Simpler Isn’t Always Better for Student Loan Borrowers
This post originally appeared on www.younginvincibles.org
By: Tom Allison | March 26, 2018
It’s been ten years since Congress updated the Higher Education Act (HEA). A lot has changed in the last decade, including the options available to borrowers to repay their loans. A lot of those changes happened at the administrative level, but this year Congress has started talking about HEA reauthorization. We have a real opportunity to make those repayment plans simpler and more friendly to borrowers.
Earlier this year, Young Invincibles submitted comprehensive comments to the Senate HELP Committee recommending how to re-authorize HEA, and late last year, the House Education & Workforce Committee approved their version of reauthorization, entitled the Promoting Real Opportunity, Success, and Prosperity Through Education Reform (PROSPER) Act. That bill would make many changes to our higher ed system, including streamlining the various federal loan programs with the ONE loan program.

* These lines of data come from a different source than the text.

Calculated properties

optB88-vdW run on WNbS2Te2 [P-6m2], W-site Ga, 1 of 4 replaced (remark: doubtful: it includes the strain energy of another functional's geometry) finished: energy of substitution = 1.08 eV
TPSS run on PdPtSi [F-43m], Pd-site Ag, 1 of 8 replaced (remark: doubtful: it includes the strain energy of another functional's geometry) finished: energy of substitution = 1.55 eV
PBE+D3(BJ) run on Al4SeS3 [P3m1], P substituting for Se, 1 in 4 finished: energy of substitution = 1.94 eV
PBEsol run on Ti2P [P31m], P-site S (site 2 of 2), 1 of 9 replaced finished: energy of substitution = 0.22 eV
PET-OMat-S (machine-learned potential) run on Ge [P-3m1], substitutional Si dopant, (0001)-oriented, in-plane biaxial strain of -2%, 1 of 36 sites doped finished: energy of substitution = 0.04 eV
PBEsol run on Al3Zr [C2/m], Al-site Zn (site 3 of 3), 1 of 24 replaced finished: energy of substitution = 0.20 eV
PBE run on Na3BN2 [P21/c], Ge substituting for B, 1 in 4 finished: energy of substitution = 3.74 eV
RPBE run on α-cristobalite GeO2 [P41212], Ge-site Bi, 1 of 8 replaced (remark: doubtful: it includes the strain energy of another functional's geometry) finished: energy of substitution = 2.87 eV
PBEsol+D3 run on K2NaInP2 [C2/c], Mg substituting for In, 1 in 4 (remark: doubtful: it includes the strain energy of another functional's geometry) finished: energy of substitution = 0.09 eV
r2SCAN run on Ga3AlN4 [P3m1], Ge substituting for N (site 3 of 4), 1 in 16 (remark: doubtful: it includes the strain energy of another functional's geometry) finished: energy of substitution = 6.01 eV
PBEsol run on Ge2HfN4 [Cc], N-site O (site 4 of 4), 1 of 16 replaced finished: energy of substitution = -1.10 eV
MACE-MPA-0 (machine-learned potential) run on TaMoS2Te2 [P3m1], As substituting for S (next to 3 Mo), 1 in 8 (remark: doubtful: it includes the strain energy of another functional's geometry) finished: energy of substitution = 1.30 eV
PBE run on Zr4H7O [P-43m], Zr-site Nb, 1 of 8 replaced finished: energy of substitution = 1.52 eV
PBE run on AuKC2N2 [R-3], K-site Sr (site 1 of 2), 1 of 6 replaced finished: energy of substitution = -0.41 eV
PBE+D3(BJ) run on AlGa5As6 [P3m1], Ga-site Hg (site 5 of 5), 1 of 15 replaced finished: energy of substitution = 1.50 eV
PET-MAD-S 1.6 (machine-learned potential) run on WSiC2 [P3m1], B substituting for C (next to 4 Si), 1 in 16 finished: energy of substitution = 1.65 eV
PBEsol run on CuAl2 [P2/m], Al-site Zn (next to 8 Al and 4 Cu), 1 of 24 replaced finished: energy of substitution = 0.07 eV
rev-vdW-DF2 run on WNbTe4 [P-6m2], Nb-site Sb, 1 of 4 replaced finished: energy of substitution = 2.49 eV
r2SCAN run on ordered Ga0.125Al0.875N [Cmmm], Al-site Cd (site 1 of 4), 1 of 14 replaced (remark: doubtful: it includes the strain energy of another functional's geometry) finished: energy of substitution = 7.18 eV
r2SCAN+rVV10 run on CsCl-type GaCo, Ga-site Cu, 1 of 16 replaced (remark: doubtful: it includes the strain energy of another functional's geometry) finished: energy of substitution = 0.60 eV
r2SCAN run on Nb5TaN6 [Cm], Nb-site Sn (site 1 of 5), 1 of 15 replaced finished: energy of substitution = 5.50 eV
PBE run on tetragonal WSi2, Si-site As, 1 of 18 replaced (remark: doubtful: it includes the strain energy of another functional's geometry) finished: energy of substitution = 1.35 eV
PBE run on MnP-type NiSi, Si-site As, 1 of 16 replaced finished: energy of substitution = 0.74 eV
optB88-vdW run on Sn3CGe2 [P3m1], Sn-site Al (next to 4 Ge), 1 of 12 replaced (remark: doubtful: it includes the strain energy of another functional's geometry) finished: energy of substitution = -0.53 eV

Borrowers would have two options to pay back that loan: the 10-year amortization plan, which borrowers are currently automatically entered into, and a new income-driven plan. Depending on how you count them, today’s borrowers have to choose between eight different repayment plans, which is too many. So we support simplifying the options. But how does this one option compare to current, more borrower-friendly options, like Pay As You Earn?
Our analysis finds that the repayment plan described in the PROSPER Act would cost the typical borrower nearly $15,000 more to repay their loans than under current law.
Read the full post by Young Invincibles here.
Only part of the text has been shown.